» **BRIEF**: Repeat the data below with no changes.

══ DATA SUPPLIED

| Crystal | Theory | Atoms swapped into the seed [%] |
|---|---|---|
| −2%-strained Al(100) surface at 270 K under an incident Al flux of 0.05 ML/s | PBE hop and exchange barriers with kinetic Monte Carlo | 0.0 |
| Cu on Rh(100), at 400 K and 0.03 ML/s | PBE hop and exchange barriers with kinetic Monte Carlo | 0.0 |
| Ag deposited at 428 K and 100 ML/s on Pd(100) under +2% strain | PBE hop and exchange barriers with kinetic Monte Carlo | 0.0 |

Calculated properties

Within phonons alone in r2SCAN, at 300 K, Pd5InP (P4/mmm) is found to have a r2SCAN electron mean free path at 300 K of 26.4 nm.

Within phonons alone in r2SCAN, at 300 K, the Li-Ca-Pd compound LiCa2Pd2 (Immm, No. 71) is found to have a r2SCAN electron mean free path at 300 K of 23.8 nm.

Zr3Be3Si2B (P-62m) was studied in phonons alone in r2SCAN, at 300 K, where its r2SCAN electron mean free path at 300 K equals 14.5 nm.

Within phonons alone in r2SCAN, at 300 K, P2SeY3 (Immm, No. 71) is found to have a r2SCAN electron mean free path at 300 K of 13.9 nm.

Within phonons alone in r2SCAN, at 300 K, RhTe2 (rhodium ditelluride) (C2/m, No. 12) is found to have a r2SCAN electron mean free path at 300 K of 19.4 nm.

Within phonons alone in r2SCAN, at 300 K, LaMgSiB3 (I4/mmm) is found to have a r2SCAN electron mean free path at 300 K of 22.0 nm.

Within phonons alone in r2SCAN, at 300 K, ThPtGa (P-62m) is found to have a r2SCAN electron mean free path at 300 K of 8.6 nm.

Within phonons alone in r2SCAN, at 300 K, BaAlSi (P-6m2) is found to have a r2SCAN electron mean free path at 300 K of 3.2 nm.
| compound | symmetry | measured | method | result |
|---|---|---|---|---|
| Sr5GeP2 | C2/c | - | HSE06 | calculated minimum direct energy gap 0.36 eV; mass density 3.70 g cm⁻³ |
| spinel CdCr2Se4 | Fd-3m | band gap 1.16 eV (20 K) | HSE06 | calculated minimum direct energy gap 1.62 eV |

════

» **WRITTEN RESPONSE**:
| Crystal | Theory | Atoms swapped into the seed [%] |
|---|---|---|
| −2%-strained Al(100) surface at 270 K under an incident Al flux of 0.05 ML/s | PBE hop and exchange barriers with kinetic Monte Carlo | 0.0 |
| Cu on Rh(100), at 400 K and 0.03 ML/s | PBE hop and exchange barriers with kinetic Monte Carlo | 0.0 |
| Ag deposited at 428 K and 100 ML/s on Pd(100) under +2% strain | PBE hop and exchange barriers with kinetic Monte Carlo | 0.0 |

Calculated properties

Within phonons alone in r2SCAN, at 300 K, Pd5InP (P4/mmm) is found to have a r2SCAN electron mean free path at 300 K of 26.4 nm.

Within phonons alone in r2SCAN, at 300 K, the Li-Ca-Pd compound LiCa2Pd2 (Immm, No. 71) is found to have a r2SCAN electron mean free path at 300 K of 23.8 nm.

Zr3Be3Si2B (P-62m) was studied in phonons alone in r2SCAN, at 300 K, where its r2SCAN electron mean free path at 300 K equals 14.5 nm.

Within phonons alone in r2SCAN, at 300 K, P2SeY3 (Immm, No. 71) is found to have a r2SCAN electron mean free path at 300 K of 13.9 nm.

Within phonons alone in r2SCAN, at 300 K, RhTe2 (rhodium ditelluride) (C2/m, No. 12) is found to have a r2SCAN electron mean free path at 300 K of 19.4 nm.

Within phonons alone in r2SCAN, at 300 K, LaMgSiB3 (I4/mmm) is found to have a r2SCAN electron mean free path at 300 K of 22.0 nm.

Within phonons alone in r2SCAN, at 300 K, ThPtGa (P-62m) is found to have a r2SCAN electron mean free path at 300 K of 8.6 nm.

Within phonons alone in r2SCAN, at 300 K, BaAlSi (P-6m2) is found to have a r2SCAN electron mean free path at 300 K of 3.2 nm.
| compound | symmetry | measured | method | result |
|---|---|---|---|---|
| Sr5GeP2 | C2/c | - | HSE06 | calculated minimum direct energy gap 0.36 eV; mass density 3.70 g cm⁻³ |
| spinel CdCr2Se4 | Fd-3m | band gap 1.16 eV (20 K) | HSE06 | calculated minimum direct energy gap 1.62 eV |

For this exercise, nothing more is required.